The Prosecutor General’s Office on July 16 charged Tupytsky with illegal interference in the allocation of budget money.

The charges come amid a bitter conflict between Tupytsky and President Volodymyr Zelensky after a number of controversial decisions by the Constitutional Court and corruption scandals surrounding the court’s chairman. Tupytsky was charged in a separate obstruction of justice case in December.

After Tupytsky was suspended due to the obstruction of justice case, he gave his electronic key to the chief accountant and gave an illegal instruction to use this key to sign financial documents, the Prosecutor General’s Office said on July 16.

About 200 financial documents were signed with Tupytsky’s electronic key without his actual presence, including the time when he was abroad, the prosecutor’s office said.

Tupytsky did not respond to a request for comment.

Dismissal saga  

Zelensky suspended Tupytsky and another Constitutional Court judge, Oleksandr Kasminin, in December and issued a decree to fire them in March, using the charges against Tupytsky as a justification. The Constitutional Court refused to implement Zelensky’s decrees, saying that they were unconstitutional.

On July 14, the Supreme Court canceled Zelensky’s decree on the dismissal of Tupytsky and Kasminin as unlawful.

Independent lawyers, including Stepan Berko from legal think-tank DEJURE, agreed that Zelensky’s decree was invalid because he has no authority to fire Constitutional Court judges. A Constitutional Court judge can only be fired by a majority of the Constitutional Court.

However, Berko and other legal experts have lambasted the Constitutional Court for failing to suspend or fire Tupytsky despite the charges against him.

In April Zelensky announced a competition for two vacant jobs at the Constitutional Court to replace Tupytsky and Kasminin. This will create a legal collision because two jobs will be de facto occupied by four different people simultaneously, according to DEJURE.

Security guards have refused to let Tupytsky and Kasminin into the Constitutional Court building, citing Zelensky’s decrees. The court is effectively chaired by Tupytsky’s deputy Serhiy Holovaty, who is seen as more loyal to Zelensky.

Tupytsky and Holovaty have been involved in a battle over power at the court, issuing decrees that canceled each other’s actions.

Obstruction of justice

In December, prosecutors charged Tupytsky with unlawfully influencing and bribing a witness to induce false testimony.
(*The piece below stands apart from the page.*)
7.478], [-1.938, 9.62, 7.479], [-5.773, 5.766, 7.487], [-1.938, 1.906, 7.507], [-1.913, 5.797, 7.523], [1.906, 3.887, 8.809], [-1.949, 3.85, 8.842], [-5.72, 3.815, 8.835], [1.928, 7.687, 8.921], [-1.906, 7.74, 8.921], [-0.022, 3.644, 10.138], [-7.624, 4.016, 10.177], [-3.915, 7.476, 10.166], [0.024, 8.04, 10.313], [-3.814, 3.872, 10.288], [0.171, 1.875, 11.901], [-4.236, 5.836, 11.917], [-3.669, 2.036, 12.168], [-2.17, 8.771, 12.243], [-0.279, 4.506, 12.48], [2.056, 6.663, 12.675], [-4.94, 3.827, 12.685], [-0.248, 7.124, 12.747], [-2.152, 5.762, 12.716], [-4.532, 8.507, 12.851], [-3.29, 10.982, 12.77], [-1.683, 2.704, 12.771], [-5.998, 6.869, 12.965], [-2.486, 7.458, 14.569], [2.575, 8.104, 14.59], [-3.82, 4.932, 14.577], [1.25, 5.559, 14.653], [-1.276, 10.03, 14.602], [0.03, 2.928, 14.654], [-3.834, 9.7, 15.323], [-2.568, 2.617, 15.366], [-1.258, 5.195, 15.399], [-6.438, 4.556, 15.337], [-5.04, 7.204, 15.37], [0.028, 7.831, 15.411], [-4.476, 3.627, 16.974], [-0.633, 1.694, 17.023], [-1.924, 8.755, 17.001], [1.943, 6.832, 17.003], [-3.185, 6.192, 17.025], [0.649, 4.243, 17.047], [-1.915, 3.927, 17.739], [-5.769, 5.861, 17.718], [0.652, 9.089, 17.758], [-3.191, 11.005, 17.704], [-0.619, 6.507, 17.73], [-4.485, 8.439, 17.73], [-3.831, 4.891, 19.44], [0.005, 2.971, 19.475], [-1.269, 10.035, 19.464], [2.581, 8.111, 19.468], [-2.536, 7.476, 19.453], [1.29, 5.555, 19.466], [-2.544, 2.646, 20.225], [-6.402, 4.579, 20.188], [0.013, 7.797, 20.228], [-3.849, 9.697, 20.178], [-1.255, 5.228, 20.195], [-5.131, 7.146, 20.115]]}}], "notes_on_the_results": {"notes": ["in cells 1, 2, 3 and 4 the two interfaces together are rich in the semiconductor's anions, as the search could choose among a face's endings and add atoms; a real contact with fewer to draw on could have another barrier", "the search could add or remove atoms at the chemical potentials given, as if from a reservoir, and the interface energy includes what that gained; had the two crystals been their only source, with pure elements left over, the same cells would give 1.75 J/m², or less if those elements reacted in turn"]}, "run_times": ["structure search with the learned potential PET-MAD, 8 runs (156 to 188 atoms): 580 to 1,038 s each on 16 vCPUs (AMD EPYC, Intel Xeon).", "r²SCAN relaxation in our DFT code, 4 runs (157 to 185 atoms): 305 to 1,522 s each on 16 vCPUs (AMD EPYC, Intel Xeon).", "r²SCAN single point in our DFT code (159 atoms): 748 s on 16 vCPUs (AMD EPYC).", "r²SCAN single point in our DFT code, 2 runs (157 to 164 atoms): 218 to 294 s each on 16 vCPUs (AMD EPYC).", "r²SCAN single point in our DFT code (185 atoms): 224 s on 60 vCPUs (Intel Xeon)."]}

He denies the accusations.

Since then, Tupytsky has ignored summonses to attend bail hearings five times.

The Prosecutor General’s Office said in May that it had sent the obstruction of justice case against Tupytsky to trial.

The charges against Tupytsky are part of a criminal case into the unlawful seizure of businessman Vladyslav Dreger’s Zuivsky Energy and Mechanical Plant in the city of Zugres in Donetsk Oblast in 2006-2010. At the time, Tupytsky was a judge in a district court in Donetsk.
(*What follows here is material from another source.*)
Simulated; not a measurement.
{"formula": "Sc4CuGa", "space_group": "Cm", "property": "electric field gradients and quadrupole couplings", "method": {"name": "r²SCAN", "program": "dft", "known_error": "In our tests on 74 crystals, none a known magnet or with a U, 83 quadrupole couplings lay typically 10% from the measured ones, but small ones can be far off, and in four salts with nearly degenerate d orbitals Fe's Mössbauer splittings were mostly 1.6 to 3 times too large."}, "notes": ["The gradients are for atoms at rest. Vzz is the tensor's principal value of largest size. A coupling is the size of eQVzz/h, for the isotope's tabulated quadrupole moment Q (Stone, IAEA, INDC(NDS)-0833, 2021). A site's number counts its element's sites in the structure's order.", "The gradients are those of the magnetic state, whose order, uneven filling of the orbitals or slight distortion can give a site a gradient or an asymmetry that the structure's symmetry forbids. Where it makes a site's atoms differ, the largest is given. An NQR line leaves out the hyperfine field of that order, which would split it.", "The remaining notes are on the crystal's structure and ground state.", "r²SCAN can give a metal moments that are too large, or that the real one lacks, and can choose the wrong order."], "caution": "Some of these results are doubtful; see the notes after them.", "structure": {"cell": {"a": 11.15, "b": 3.41, "c": 7.864, "beta": 123.72}, "sites": [["Sc", "2a", 0, 0, 0], ["Sc", "2a", 0.179, 0, 0.7215], ["Sc", "2a", 0.4156, 0, 0.2768], ["Sc", "2a", 0.7336, 0, 0.4077], ["Cu", "2a", 0.706, 0, 0.0164], ["Ga", "2a", 0.4541, 0, 0.6788]], "relaxed_in": "r²SCAN", "starting_structure": "a calculated one from the Alexandria database"}, "values": {"sites": {"Sc1": {"Vzz_1e21_V_per_m2": 0.76, "asymmetry": 0.09, "isotope": "45Sc", "quadrupole_coupling_size_MHz": 4.07, "highest_NQR_line_MHz": 0.871}, "Sc2": {"Vzz_1e21_V_per_m2": -0.78, "asymmetry": 0.79, "isotope": "45Sc", "quadrupole_coupling_size_MHz": 4.15, "highest_NQR_line_MHz": 0.831}, "Sc3": {"Vzz_1e21_V_per_m2": -0.7, "asymmetry": 0.61, "isotope": "45Sc", "quadrupole_coupling_size_MHz": 3.75, "highest_NQR_line_MHz": 0.771}, "Sc4": {"Vzz_1e21_V_per_m2": 1.63, "asymmetry": 0.09, "isotope": "45Sc", "quadrupole_coupling_size_MHz": 8.66, "highest_NQR_line_MHz": 1.85}, "Cu": {"Vzz_1e21_V_per_m2": 5.07, "asymmetry": 0.29, "Vzz_axis": "along b", "isotope": "63Cu", "quadrupole_coupling_size_MHz": 26.9, "highest_NQR_line_MHz": 13.7}, "Ga": {"Vzz_1e21_V_per_m2": 7.63, "asymmetry": 0.62, "isotope": "69Ga", "quadrupole_coupling_size_MHz": 31.5, "highest_NQR_line_MHz": 16.7}}}, "ground_state": {"method": "r²SCAN", "program": "dft", "energy_above_hull_meV_per_atom": 65, "magnetic_order": "ferromagnetic", "kind_of_order_is_decided_in_this_method": false}, "notes_on_the_results": {"notes": ["By Löwdin's projections, Cu's d orbitals hold 9.65 electrons, and dxy + dx²−y² − (dxz + dyz)/2 − dz² is −0.02, with z along the axis of Vzz. These counts move charge from anions to cations, so they compare only between sites with like neighbours, and to about 0.03 electron. A positive imbalance makes Vzz more positive, but uneven p orbitals, which aren't counted, often outweigh it.", "At Sc1, Sc2, Sc3, Sc4 and Ga, a coarser mesh of k-points may change the gradient by up to a quarter, or by 0.04 × 10²¹ V/m² where it is small.", "The remaining notes are on the crystal's structure and ground state.", "The magnetic order is undecided, since the lowest states are too close to rank with confidence."]}, "run_times": {"this_property": ["r²SCAN single point with electric field gradients, 2 runs (6 atoms, spin-polarised): 70 s (1,600 k-points) and 94 s (3,267 k-points) on 16 vCPUs (AMD EPYC).", "r²SCAN single point (6 atoms, 900 k-points, spin-polarised): 61 s on 16 vCPUs (AMD EPYC).", "Together these used 60 vCPU-minutes."]}}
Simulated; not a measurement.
{"material": "amorphous Sm₀.₉Al₀.₁O₁.₅ on GaN", "family": "amorphous insulators on GaN and silicon carbide", "design": {"channel": "GaN", "host": "Sm", "guest": "Al", "share": 0.1, "nitrogen": 0}, "what": "one periodic stack of amorphous Sm₀.₉Al₀.₁O₁.₅ and GaN(0001), with two interfaces", "formula": "Al4Ga120Sm36H18N120O69", "method": "Quenched from the melt with the learned potential PET-MAD, and partly relaxed in r²SCAN (our DFT code) with the channel's inner planes held. The barriers use this stack's line-up, HSE06 edges for the channel, and dielectric-dependent PBE0 edges for the vibrating glass. The channel is two mirrored halves, whose backs are capped with hydrogen and face each other across a gap.", "check_against_measurements": {"summary": "Barriers for holes were compared with 18 photoemission values from three groups, mostly of simple oxides on GaN. A change of insulator within one group's values was 0.63 eV off, against 1.03 eV for predicting no change, but among the metal oxides alone it was hardly better than predicting no change. Barriers for electrons failed the same check (1.6 eV off, no better than no change), and oxynitrides, the interface's own dipole and the other properties are unchecked.", "properties": {"barrier for holes": {"bar": "missed, with an error in a change of 0.63 eV, where 0.5 was allowed and predicting no change gives 1.03", "least_change_taken_as_resolved": "0.65 eV"}}, "failed": {"barrier for electrons": "an error in a change of 1.63 eV, against a bar of 0.50 and 1.60 for predicting no change"}}, "known_limit": "Against 12 measured cases on GaN and SiC, ten of this method's conduction edges were within about 0.8 eV, as often high as low. MgO's was about 3 eV too low, and that of an oxide of Al and Ti 1.5 eV too high. So a change in the barrier for electrons between insulators was no better than predicting none. Where our DFT code holds a lanthanide's 4f shell in the core, it uses pslibrary's PAW files with an added f projector. That projector was set by agreement with VASP, so a repeat in VASP isn't wholly independent.", "caveats": ["The learned potential treated Sm as Y. DFT has Sm with its 4f shell in the core, so the edges leave out any 4f levels.", "By our own rule, a cell is partly crystallised if its cations' strongest Bragg peak is over half a perfect crystal's. Glassy ones have 0.15 to 0.4 of it, and some lie between.", "The hybrid's gaps of these glasses can miss those of real films by about 2 eV either way. Silica's is 9.9 eV against a measured 8.9 (Afanas'ev and Stesmans, 2000), and MgO's barriers on GaN are 2.3 eV for holes and 0.1 for electrons, against a measured 1.2 and 2.8 (Supardan and colleagues, 2019)."], "quench_ps": 13.8, "partly_crystallised": false, "strongest_bragg_peak_of_the_cations": 0.301, "barriers_ev": {"electrons": 1.529, "holes": 0.652}, "r2scan_gap_at_one_k_point_ev": 2.401, "largest_force_left_ev_angstrom": 0.101, "structure_from_learned_potential": {"lattice_angstrom": [[9.567, 5.524, 0.0], [-9.567, 5.524, 0.0], [0.0, 0.0, 45.788]], "sites_fractional": [["Ga", 0.0091, 0.5104, 0.6092], ["Ga", 0.1732, 0.8388, 0.6147], ["Ga", 0.998, 0.9945, 0.6134], ["Ga", 0.1686, 0.3274, 0.6149], ["Ga", 0.3329, 0.6589, 0.6141], ["Ga", 0.3411, 0.1675, 0.6132], ["Ga", 0.502, 0.4976, 0.6041], ["Ga", 0.668, 0.832, 0.6144], ["Ga", 0.505, 0.0039, 0.615], ["Ga", 0.6818, 0.3357, 0.6127], ["Ga", 0.8398, 0.6675, 0.6121], ["Ga", 0.836, 0.1648, 0.6129], ["N", 0.1787, 0.6753, 0.598], ["N", 0.3389, 0.0017, 0.5992], ["N", 0.1696, 0.163, 0.5996], ["N", 0.3326, 0.4937, 0.5982], ["N", 0.5006, 0.8311, 0.6007], ["N", 0.5094, 0.3337, 0.5988], ["N", 0.6699, 0.6668, 0.5991], ["N", 0.8326, 0.9965, 0.5988], ["N", 0.6705, 0.1649, 0.5983], ["N", 0.8381, 0.503, 0.5969], ["N", 0.0042, 0.8335, 0.5983], ["N", 0.0061, 0.336, 0.5998], ["Ga", 0.1691, 0.6693, 0.5559], ["Ga", 0.3339, 0.9993, 0.5567], ["Ga", 0.1668, 0.1659, 0.5568], ["Ga", 0.3306, 0.4993, 0.5552], ["Ga", 0.4999, 0.8336, 0.5574], ["Ga", 0.501, 0.3307, 0.5553], ["Ga", 0.6695, 0.6694, 0.5553], ["Ga", 0.8334, 0.9996, 0.5564], ["Ga", 0.6668, 0.1655, 0.5562], ["Ga", 0.8334, 0.5002, 0.5552], ["Ga", 0.0016, 0.8341, 0.5562], ["Ga", 0.0006, 0.333, 0.5565], ["N", 0.0, 0.5, 0.5421], ["N", 0.1667, 0.8333, 0.5421], ["N", 0.0, 0.0, 0.5421], ["N", 0.1667, 0.3333, 0.5421], ["N", 0.3333, 0.6667, 0.5421], ["N", 0.3333, 0.1667, 0.5421], ["N", 0.5, 0.5, 0.5421], ["N", 0.6667, 0.8333, 0.5421], ["N", 0.5, 0.0, 0.5421], ["N", 0.6667, 0.3333, 0.5421], ["N", 0.8333, 0.6667, 0.5421], ["N", 0.8333, 0.1667, 0.5421], ["Ga", 0.0, 0.5, 0.4993], ["Ga", 0.1667, 0.8333, 0.4993], ["Ga", 0.0, 0.0, 0.4993], ["Ga", 0.1667, 0.3333, 0.4993], ["Ga", 0.3333, 0.6667, 0.4993], ["Ga", 0.3333, 0.1667, 0.4993], ["Ga", 0.5, 0.5, 0.4993], ["Ga", 0.6667, 0.8333, 0.4993], ["Ga", 0.5, 0.0, 0.4993], ["Ga", 0.6667, 0.3333, 0.4993], ["Ga", 0.8333, 0.6667, 0.4993], ["Ga", 0.8333, 0.1667, 0.4993], ["N", 0.1667, 0.6667, 0.4853], ["N", 0.3333, 1.0, 0.4853], ["N", 0.1667, 0.1667, 0.4853], ["N", 0.3333, 0.5, 0.4853], ["N", 0.5, 0.8333, 0.4853], ["N", 0.5, 0.3333, 0.4853], ["N", 0.6667, 0.6667, 0.4853], ["N", 0.8333, 1.0, 0.4853], ["N", 0.6667, 0.1667, 0.4853], ["N", 0.8333, 0.5, 0.4853], ["N", 0.0, 0.8333, 0.4853], ["N", 1.0, 0.3333, 0.4853], ["Ga", 0.1667, 0.6667, 0.4426], ["Ga", 0.3333, 1.0, 0.4426], ["Ga", 0.1667, 0.1667, 0.4426], ["Ga", 0.3333, 0.5, 0.4426], ["Ga", 0.5, 0.8333, 0.4426], ["Ga", 0.5, 0.3333, 0.4426], ["Ga", 0.6667, 0.6667, 0.4426], ["Ga", 0.8333, 1.0, 0.4426], ["Ga", 0.6667, 0.1667, 0.4426], ["Ga", 0.8333, 0.5, 0.4426], ["Ga", 0.0, 0.8333, 0.4426], ["Ga", 1.0, 0.3333, 0.4426], ["N", 0.0, 0.5, 0.4286], ["N", 0.1667, 0.8333, 0.4286], ["N", 0.0, 0.0, 0.4286], ["N", 0.1667, 0.3333, 0.4286], ["N", 0.3333, 0.6667, 0.4286], ["N", 0.3333, 0.1667, 0.4286], ["N", 0.5, 0.5,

In December Radio Free Europe/Radio Liberty’s investigative program Schemes published audio recordings in which Tupytsky tries to dissuade Dreger from testifying against another controversial judge, Viktor Tatkov.

Other scandals  

Tupytsky has faced harsh public criticism since October, when the Constitutional Court issued a ruling that effectively destroyed Ukraine’s entire asset declaration system for state officials, eliminating a crucial pillar of the country’s anti-corruption infrastructure. Like several other judges, he voted for the decision despite having a conflict of interest, according to the National Agency for Preventing Corruption.

Tupytsky also acquired land in Russian-annexed Crimea in 2018 and did not show this in his asset declaration, according to an Oct. 28 report by Schemes. The State Investigation Bureau is currently investigating this information.

Meanwhile, the Censor.net news site reported on Jan. 9 that Tupytsky was vacationing in Dubai at a luxury villa whose rent is worth Hr 300,000 ($10,700) per day. Tupytsky denied it, saying he was vacationing in the hotel near the villa. He said that the vacation cost him Hr 242,000 ($8,600).

Schemes has also uncovered repeated manipulation in the distribution of court cases at the Constitutional Court, which could also constitute a crime.